The reinforcement learning problem

Reinforcement learning is, at its core, a method for training an ML model through trial and error. In order to train an RL model, we have a “learner” and a method for generating experience. The experience that is generated is called “exploration” where we take random actions to get into new situations in order to learn which states are safe and which are not. The result of this exploration is then sent back to the learner which “reinforces” the good behavior and penalizes bad behavior.

This approach has proven to be highly effective in many tasks in game playing and robotics but has not yet been explored much in the AV industry. At Nuro, we have been investing in building highly performant RL training systems to enable advanced RL research as part of a scalable approach to an ML-first autonomy stack. In fact, we have built a system that enables us to train on years worth of driving experience in only a single hour.

The anatomy of an RL system

An efficient distributed training system is critical in order to enable training RL models in highly complex tasks. While a human can learn tasks like driving with relatively few hours of experience, ML models (and RL algorithms) require large amounts of data in order to learn effectively. As the complexity of the task we are trying to learn grows, the data requirement also increases. In order to gather enough data and learn from a sufficient amount of data, we need a sophisticated training system.
- - -
__THINGS TO DO__:
**A)** According to the extract on reinforcement learning, how much driving experience can the system built at Nuro train on in only a single hour?
**B)** List every word that appears inside quotation marks in the extract on reinforcement learning.

__SOURCE DATA__:
- - -
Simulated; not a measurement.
{"formula": "La14MgBi", "space_group": "P4/mmm", "property": "orbital make-up of the electronic states", "method": {"name": "r²SCAN, with Löwdin's projections of the states", "program": "our DFT code", "known_error": "In our tests on 61 crystals, our DFT code and VASP agreed within 0.05 eV on a centre and 1 point on a share nine times in ten, but another choice of orbitals often changes a share by 10 to 60% of itself, and typically moves a centre by 0.1 eV, or by 0.3 for an early metal's d and 0.7 for a metal's p."}, "notes": ["Our DFT code projects the states on free atoms' orbitals, made orthogonal by Löwdin's method, and our own script averages over energy, so counts and shares are approximate.", "The values leave out spin–orbit coupling."], "caution": "The crystal's structure or ground state is in some doubt; see the notes after the results.", "values": {"filled_shells": null, "shares_at_the_fermi_level_percent": null}, "structure": {"cell": {"a": 7.365, "c": 10.506}, "sites": [["La", "1a", 0, 0, 0], ["La", "1c", 0.5, 0.5, 0], ["La", "2e", 0, 0.5, 0.5], ["La", "2f", 0, 0.5, 0], ["La", "8r", 0.2496, 0.2496, 0.2557], ["Mg", "1b", 0, 0, 0.5], ["Bi", "1d", 0.5, 0.5, 0.5]], "relaxed_in": "r²SCAN", "starting_structure": "a calculated one from the Alexandria database"}, "ground_state": {"method": "r²SCAN", "program": "our DFT code", "energy_above_hull_meV_per_atom": 32, "magnetic_order": "antiferromagnetic"}, "notes_on_the_results": {"notes": ["A run for this analysis departs from the ground state's: a moment differs by 0.50 μB. So one of the two isn't converged, or they are in different states. For that reason its figures, which follow, don't count as the crystal's values. Filled states per atom, of the shells that this analysis covers, with their centre, and in brackets their mean energies around the 10% and the 90% mark: La 5d, 2.3 electrons at −0.89 eV (−2.12 to −0.20); La 4f, 0.1 electrons at −0.61 eV (−1.66 to −0.10); Bi 6s, 1.6 electrons at −10.87 eV (−10.93 to −10.80); Bi 6p, 3.5 electrons at −2.62 eV (−3.11 to −1.45). Energies are from the Fermi level, and states are counted down to −12 eV, or −17 for La 5d, Bi 6s and Bi 6p. A shell may have gaps between its marks, and a little weight in a distant band can pull either one far out. The d shell of La is wide enough to take in part of its neighbours' states, so its count can be too high. The f shell of La is empty in the free atom, so what is counted in it is mixed in from other states, and depends much on the projection.", "A run for this analysis departs from the ground state's: a moment differs by 0.50 μB. So one of the two isn't converged, or they are in different states. For that reason its figures, which follow, don't count as the crystal's values. States at the Fermi level, per eV and per atom of each element: La 5d 0.909, La 4f 0.098, Bi 6s 0.012 and Bi 6p 0.092. So the states there are 82% La 5d, 9% La 4f, 1% Bi 6p and 8% in other orbitals. The d shell of La is wide enough to take in part of its neighbours' states, so its share can be too high. The f shell of La is empty in the free atom, so its share depends much on the projection. All the states, of both spins, per eV and atom: 0.970 at the Fermi level. Below it they average 1.232 over 0.3 eV and 1.429 over 1.5 eV, and above it 1.381 and 1.608. Within 1.5 eV of the Fermi level, and averaged over about 0.1 eV, that density is highest (1.96) at +0.75 eV. It is lowest (0.97) at the Fermi level.", "The remaining notes are on the crystal's structure and ground state.", "Only some starts reach its moments, and DFT often gives such a metal moments that the real one lacks, so this one's may not be real."]}, "run_times": {"this_property": ["Our DFT code, r²SCAN single point with density of states, 4 runs (32 atoms, 324-point k-mesh for the density of states, spin-polarised): from 12 min (75 k-points) to 17 min (192 k-points) on 16 vCPUs, summing to 55 min."]}}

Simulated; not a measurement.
{"formula": "CuSe2Cl", "space_group": "P2_1/c", "property": "spin–orbit splittings at the band edges", "method": {"name": "r²SCAN with spin–orbit coupling", "program": "dft", "known_error": "In our tests on 11 semiconductors with no atom heavier than tellurium, r²SCAN's split-off energies were typically 5% under the measured ones (in Carrier and Wei, arXiv:cond-mat/0403409), while its gaps are usually too narrow, and its spin splittings have had only one test against measurement (Sakano et al., arXiv:1205.3005)."}, "notes": ["The bands, and so the gap, were made self-consistent with spin–orbit coupling, with no atom moved.", "The crystal has an inversion, which with time reversal keeps every level twofold, so no band's spins are split.", "Coordinates of k are in the reciprocal axes of the conventional cell.", "The remaining notes are on the crystal's structure and ground state.", "r²SCAN+rVV10 puts Cu's and Ag's filled d levels too high, so such a compound's gap is typically 0.6 to 1.1 eV too narrow, and can close."], "values": {"r²SCAN_gap_without_the_coupling_eV": 0.71, "r²SCAN_gap_with_the_coupling_eV": 0.7, "valence_top_at": "near k = (0.42, 0, −0.58)", "conduction_bottom_at": "Γ", "valence_spin_splitting_meV": 0, "valence_spin_splitting_coefficient_α_eV_Å": 0, "conduction_spin_splitting_meV": 0, "conduction_spin_splitting_coefficient_α_eV_Å": 0}, "measured": ["Measured: band gap 1.45 eV.", "Measured: optical gap 1.6 eV (single crystal, 298 K, spectral reflectance)."], "structure": {"cell": {"a": 7.678, "b": 4.799, "c": 11.316, "beta": 116.76}, "sites": [["Cu", "4e", 0.1773, 0.1661, 0.2478], ["Se", "4e", 0.2948, -0.0004, 0.6494], ["Se", "4e", 0.4231, 0.6716, 0.846], ["Cl", "4e", 0.0943, 0.0828, 0.8872]], "relaxed_in": "r²SCAN+rVV10", "starting_structure": "a calculated one from the Materials Project"}, "ground_state": {"method": "r²SCAN+rVV10", "program": "dft", "energy_above_hull_meV_per_atom": 0, "magnetic_order": "none"}, "notes_on_the_results": {"notes": ["Without the coupling, neither edge is a threefold level that lies clear of the other bands, so no split-off energy is given."]}, "run_times": {"this_property": ["r²SCAN single point (16 atoms, 24 k-points): 21 s on 4 vCPUs (AMD EPYC).", "r²SCAN single point (16 atoms, 96 k-points): 13 s on 16 vCPUs (AMD EPYC).", "r²SCAN single point with band energies, 3 runs (16 atoms, 72 k-points): from 10 s (bands at 21 k-points) to 20 s (bands at 120 k-points) on 16 vCPUs (AMD EPYC), summing to 41 s.", "r²SCAN+SOC single point with band energies (16 atoms, 48 k-points, with a search for the band edges over many further k-points): 27 s on 16 vCPUs (AMD EPYC).", "Together these used 23 vCPU-minutes."]}}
- - -
__ANSWERS FOR THE EXERCISE__:
**A)** Years' worth of driving experience.

**B)** The words are learner, exploration and reinforces.